Vindicator Logo

STEEL INDUSTRY Deadline looms for buyout of North Star division

By Cynthia Vinarsky

Saturday, December 15, 2001


The prospective buyer has until midnight today to finalize the deal.
By CYNTHIA VINARSKY
VINDICATOR BUSINESS WRITER
YOUNGSTOWN -- Employees at North Star Steel's seamless pipe mill here were still waiting Friday to learn who will be signing their paychecks next year as the deadline for an acquisition deal loomed.
Lone Star Technologies, a Texas producer of steel pipes and tubes for the oil and electric industries, has until midnight today to consummate its $430 million purchase of North Star's Tubular Steel Division. The division includes the North Star pipe mill on Martin Luther King Boulevard and a mill in Houston.
Cargill Inc., North Star's Minneapolis-based parent company, wanted to sell the tubular division as part of an effort to get out of the steel business and concentrate on its primary businesses: agriculture feed and food processing.
Financing difficulty: Jim Cowan, general manager of North Star's pipe mills here and in Houston, said Lone Star officials were still trying to put together financing for the purchase late Friday.
It might be hard to convince a lender that the project is worthwhile, Cowan explained, with the steel industry struggling and the gas and oil well drilling industry also suffering a downturn.
North Star's tubular division makes seamless pipe used to line the shafts of oil wells, especially those used for deep underwater drilling, so its performance generally shadows the gas and oil industry, not the steel industry.
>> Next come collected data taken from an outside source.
Rough figures, taken from calculations and perturbed at random

approximate HSE06 predicts that a S atom occupying a C lattice site paired with an As atom occupying a Si lattice site in 4H-CSi (space group P63mc) has a binding energy (As_Si^+ + S_C^+ -> (As_Si–S_C)^2+, isolated defects minus complex) of -0.26 eV.
approximate HSE06 predicts that a Si atom occupying a Hf lattice site paired with a Si atom occupying a Hf lattice site in monoclinic HfO2 has a (0/2-) CTL below the CBM of 1.32 eV.
approximate HSE06 predicts that a Mg vacancy paired with a B atom occupying a Mg lattice site in MgO has a binding energy (B_Mg^+ + V_Mg^+ -> (B_Mg–V_Mg)^2+, isolated defects minus complex) of 0.18 eV.
approximate HSE06 predicts that a S atom occupying a P lattice site paired with an O atom occupying a P lattice site in GaP has a binding energy (O_P^+ + S_P^+ -> (O_P–S_P)^2+, isolated defects minus complex) of 0.2 eV.
approximate HSE06 gives the H interstitial paired with a S vacancy in 2H-MoS2 a binding energy (neutral defects, isolated defects minus complex) of 1.63 eV.
approximate HSE06 gives the H interstitial paired with a Hf atom occupying an Al lattice site in theta-Al2O3 a binding energy (EF = Ev + Eg/2, isolated defects minus complex) of -0.45 eV.
approximate HSE06 gives a Si atom occupying a Zr lattice site paired with a F atom occupying an O lattice site in m-O2Zr a binding energy (Fermi level at the host's own trapped hole's level, isolated defects minus complex) of -0.22 eV.
approximate HSE06 predicts that Ge on Y's site next to N on O's site in cubic Y2O3 (space group Ia-3) (remark: Ge_Y–N_O(+5) may not be converged) has a binding energy (Ge_Y^+ + N_O^4+ -> (Ge_Y–N_O)^5+, isolated defects minus complex) of 0.15 eV.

Calculated results with some random noise added

approximate HSE06 predicts that the nearest-neighbour pair of Al on the Hf sublattice and the Zr-on-Hf substitution in polar orthorhombic HfO2 (Pca21) has a complex binding energy for total charge -1 of -0.24 eV. approximate HSE06 predicts that a complex of B at a site normally held by Ga and the Ge-on-Ga substitution at nearest-neighbour separation in wurtzite GaN has a charge-neutral pair binding energy of 0.29 eV. approximate HSE06 gives boron replacing a silicon atom paired with bismuth replacing a silicon atom in diamond cubic Si (Fd-3m) a binding energy (attraction positive) for B_Si(-1) + Bi_Si(+1) → B_Si–Bi_Si(0) of 0.71 eV. approximate HSE06 gives As on the Si sublattice with S occupying one O site as its nearest neighbour in α-quartz SiO2 a defect-pair binding energy for As_Si(+1) + S_O(0) → As_Si–S_O(+1) of 0.69 eV. approximate HSE06 predicts that Si replacing an As atom beside substitutional S on the As sublattice in zinc-blende GaAs has a binding energy associated with S_As(+1) + Si_As(-1) → S_As–Si_As(0) of 0.74 eV. approximate HSE06 gives Mg on Si's site next to interstitial O in 4H-SiC a fixed-charge binding energy (q = +1) of 2.56 eV. approximate HSE06 gives the S_O-V_O pair in beta-Ga2O3 (C2/m) a binding energy (positive if they attract) (Fermi level at mid-gap) of 0.56 eV. approximate HSE06 predicts that Ga substituting for Ge in the first coordination shell of the N_O substitutional defect in rutile GeO2 (remark: Ga_Ge–N_O(+4) may not be converged; the host may rearrange around N_O(+4)) has a binding energy (positive if they attract) (Ga_Ge(0) + N_O(+4) → Ga_Ge–N_O(+4)) of 3.64 eV. approximate HSE06 predicts that the Y-on-Zr substitution next to one N atom in place of a host O atom in monoclinic ZrO2 has a binding energy associated with N_O(-1) + Y_Zr(-1) → N_O–Y_Zr(-2) of 0.07 eV. approximate HSE06 gives a complex of the Cl-on-O substitution and the Hf_Al substitutional defect at nearest-neighbour separation in α-Al2O3 an energy lowering upon pairing, Cl_O(+1) + Hf_Al(0) → Cl_O–Hf_Al(+1) of 0.54 eV.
Machine-learning estimates, not calculations

According to ML-predicted r2SCAN+rVV10, Fm-3m LaH2(110) on F-43m CdTe(110) (remark: this method failed a lab check: work of separation) has a work of separation of 0.98 J/m².

At the ML-predicted r2SCAN+rVV10 level, Hf2N2S (0001) on a SrF2 (111) substrate shows a work of separation of 0.6 J/m².

At the ML-predicted r2SCAN+rVV10 level, LaFeO3 (100) on a ZnSe (110) substrate shows a work of separation of 1.21 J/m².

At the ML-predicted r2SCAN+rVV10 level, the Re (0001)–TaN-terminated tungsten carbide-structured TaN (10−11) interface (remark: this method has passed no lab check, and failed one on pairs that react) shows a work of separation of 4.07 J/m².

Still, he theorized, steel's problems probably complicate the negotiations further.
Oil and gas were doing well when the Lone Star acquisition was announced in August, Cowan said, and financing did not appear to be a roadblock. "If you would have told me in August that Lone Star might have a problem getting the financing it needed for this deal, I would have said you were nuts," he said.
Stocks fall: But energy stocks were among those that plummeted after Sept. 11 -- Lone Star's shares, which have traded as high as $34.30 in the past 12 months, tumbled to $11 in early September and have been trading in the $16 range this week.
Low gas and oil prices have had a negative effect on North Star Tubular, as well.
Cowan said the Youngstown mill has seen its orders drop steadily since August and is producing at 50 percent of its capacity now because of reduced demand.
He said the mill hasn't laid off its regular employees, but it has cut its contract staff by about two-thirds. The facility has about 425 employees and, at full staff, also provides employment for about 140 contract workers, such as inspectors.
Lone Star would forfeit an escrow deposit of about $10 million if it can't consummate the acquisition.
Cowan said North Star employees were generally pleased about the prospect of a Lone Star acquisition because the pipe mills would add to the Houston company's product mix. Lone Star had also said it would keep North Star's management and employees.
"If I could say one thing, I'd say that the patience this work force has shown has been unbelievable. Nobody has panicked," Cowan said. "They would just like it to be done."